There has been a lot of “back and forth” as to whether or not CPS should have an elected school board. Some people who are opposed to the notion argue that Chicago has enough layers of bureaucracy and corruption, and we do not need to compound the situation by having yet another elected body.
Others believe that we should have a combination of elected and appointed members. People who oppose this idea believe the board should be either all elected or all appointed, and that having a mixture would cause confusion and division based on whether the member is elected versus appointed.
The issues confronting our public school system are complex, and cannot all be resolved by having an elected school board, in and of itself. Even so, I believe that having an elected school board is the best option for CPS to select board members at this time. Here are my reasons:
- The CPS board members are appointed by the Mayor and not elected by the people. They answer to the mayor and ignore the community.
- Some members of the board voted to raise the CPS property taxes to the highest amounts allowed by the law. At the same time, they have lobbied to lower property taxes for themselves.
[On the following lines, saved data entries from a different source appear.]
Ge$_{2}$LaSn$_{2}$ (No. 164); optB88-vdW; average volume per atom 27.5 Å3/atom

Computed values

At the PBEsol + Boltzmann transport with a constant relaxation time level, Sn4P3 (space group R-3m) (r2SCAN structure) (remark: the same calculation in r2SCAN missed its lab check on Hall coefficients for a constant mean free path; the mean Hall coefficient's sign depends on the scattering that is assumed) shows an ordinary R_H (B ∥ a, B → 0, 295 K) of -2.13 ×10⁻¹⁰ m³/C, an ordinary part of the weak-field Hall coefficient at 295 K for H//c (R_H < 0 if electron-like) of -3.50 ×10⁻¹⁰ m³/C and an ordinary Hall effect (OHE) coefficient averaged over orientations at 295 K (weak field, negative for electrons) of -2.58 ×10⁻¹⁰ m³/C.
According to HSE06 + Boltzmann transport with a constant relaxation time, body-centered cubic W (r2SCAN structure) (remark: the same calculation in r2SCAN missed its lab check on Hall coefficients for a constant mean free path; the mean Hall coefficient's sign depends on the scattering that is assumed) has a low-field Hall coefficient R_0 at T = 295 K of -0.262 ×10⁻¹⁰ m³/C.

Calculated properties

Compound & Space group & System & Theory & Remark & Result & measured \\
\hline
RbKBi2O4 & C2 & (100) surface, 13.1 Å film & r2SCAN & - & electron affinity 2.80 eV & - \\
AuCoO$_{2}$ & R-3m, No. 166 & (11-20) face, 12.9 Å thick & r2SCAN+rVV10 & - & net magnetization 0.22 μ_B/atom & - \\
Ca$_{4}$Cu & P-42$_{1}$c, No. 114 & - & SevenNet-l3i5 (machine-learned potential) & - & formation energy per atom -0.01 eV atom⁻¹ & - \\
NbPd & C2/m, No. 12 & (100) face, 18.1 Å thick & MS1 & - & work function φ 4.25 eV & - \\
Mn2GeSe4 & I-42m & - & r2SCAN & not the ground state & mean atomic volume 26.9 Å3/atom & Mn2GeSe4 (Pnma): volume 23.35 Å³/atom (diffraction) \\
Ta$_{2}$Nb & I4/mmm, No. 139 & (100) face, 11.5 Å thick & HISS+SOC & - & N(E) within ~0.2 eV of E$_{F}$ 0.717 states/eV per atom & - \\
Sn6SiO8 & I-4m2 & - & HSE06 & - & computed largest gap near E$_{F}$ 2.208 eV; computed gap between the highest occupied and lowest unoccupied levels 2.208 eV & - \\
Pd$_{3}$AgO$_{6}$ & Cmmm, No. 65 & - & PBEsol & - & N(E) within ~0.4 eV of E$_{F}$ 0.342 states/eV per atom & - \\
MgCd$_{3}$Hg$_{3}$Te$_{7}$ & Cm, No. 8 & - & HSE06 & - & computed largest gap near E$_{F}$ 0.768 eV; computed gap between the highest occupied and lowest unoccupied levels 0.768 eV & - \\
antifluorite lithium oxide & - & (110) face, 4.9 Å thick & SCAN & - & computed E$_{g}$^dir 3.727 eV & - \\
ordered In$_{0.5}$Al$_{0.5}$Se & C2/c, No. 15 & - & PBEsol & without LO-TO splitting & highest optical phonon frequency at Γ 404 cm⁻¹ & - \\
strontium orthostannate (Sr$_{2}$SnO$_{4}$) & P4$_{2}$/ncm, No. 138 & - & r2SCAN+D3(BJ)-ATM & - & formation energy per atom -2.70 eV atom⁻¹ & - \\
VPd$_{2}$Au & R3m, No. 160 & - & MACE-MPA-0 (machine-learned potential) & without LO-TO splitting & highest optical phonon frequency at Γ 259 cm⁻¹ & - \\
AuCu$_{2}$In & I-4m2, No. 119 & - & r2SCAN & - & lattice parameter a 3.914 Å; unit cell dimension c 8.025 Å & - \\
Ga2AlB2P5 & Cm & - & PET-OMAD-S+D3(BJ) (machine-learned potential) & - & VRH shear modulus G 66.46 GPa; E$_{VRH}$ 165.8 GPa; polycrystalline Poisson's ratio ν (Hill average) 0.247; estimated Vickers hardness (empirical correlation) 10.04 GPa; longitudinal sound velocity v$_{l}$ (polycrystalline) 7.421 km s⁻¹; polycrystalline transverse sound velocity 4.300 km s⁻¹ & - \\
tristrontium aluminate (Sr$_{3}$Al$_{2}$O$_{6}$) & I4/mmm, No. 139 & (101) face, 7.4 Å thick & r2SCAN+D4 & - & electron affinity 1.78 eV & - \\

Some residents of communities like North Lawndale have seen their property taxes increase at a faster rate than people from other parts of the city, in spite of the fact that property values are decreasing and many home owners are on fixed incomes.
- North Lawndale is the target area for school closings, turnarounds and other educational experiments that can distract our students. Yet, there is not one person on the CPS board from the West Side.
- Even though the board is made up of business people, Chicago Public Schools just proposed a budget that will spend all the cash reserves for next year. As a result, their credit score was lowered. CPS must now pay higher interest rates. The more money they spend on interest, the less money will be available for the classroom.
- Last year, the City had over $1.2 billion in surplus from its tax increment financing fund, money that is intended for economic development and job creation. About half of this money would have gone to CPS if it weren't put in the TIF fund. The current board refuses to push for reforms that would allow excess TIF funds to go back to the schools. Instead, the unused funds collect interest, and CPS raises taxes to cover their expenses. We need school board members who can feel our pain, have a genuine concern for our community and take action. In short, we need a school board elected by the people, for the people.
Ideally, the elected school board should be structured to attract a good mix of people from around the City of Chicago. The board should be geographically and ethnically diverse, include members with various skill sets, including business management, law, public education and policy and advocacy.
We are very happy that state Rep. La Shawn K. Ford is sponsoring HB 5727, to create a task force that will study the optimal governance structure and process to ensure efficiency and representation from a broad cross section of stakeholders in the City of Chicago.
It is our hope that the democratic process will lead us to increased civic engagement and greater opportunities for input on how best to run our schools from parents, students, voters and taxpayers.
Valerie F. Leonard is co-founder of The Lawndale Alliance.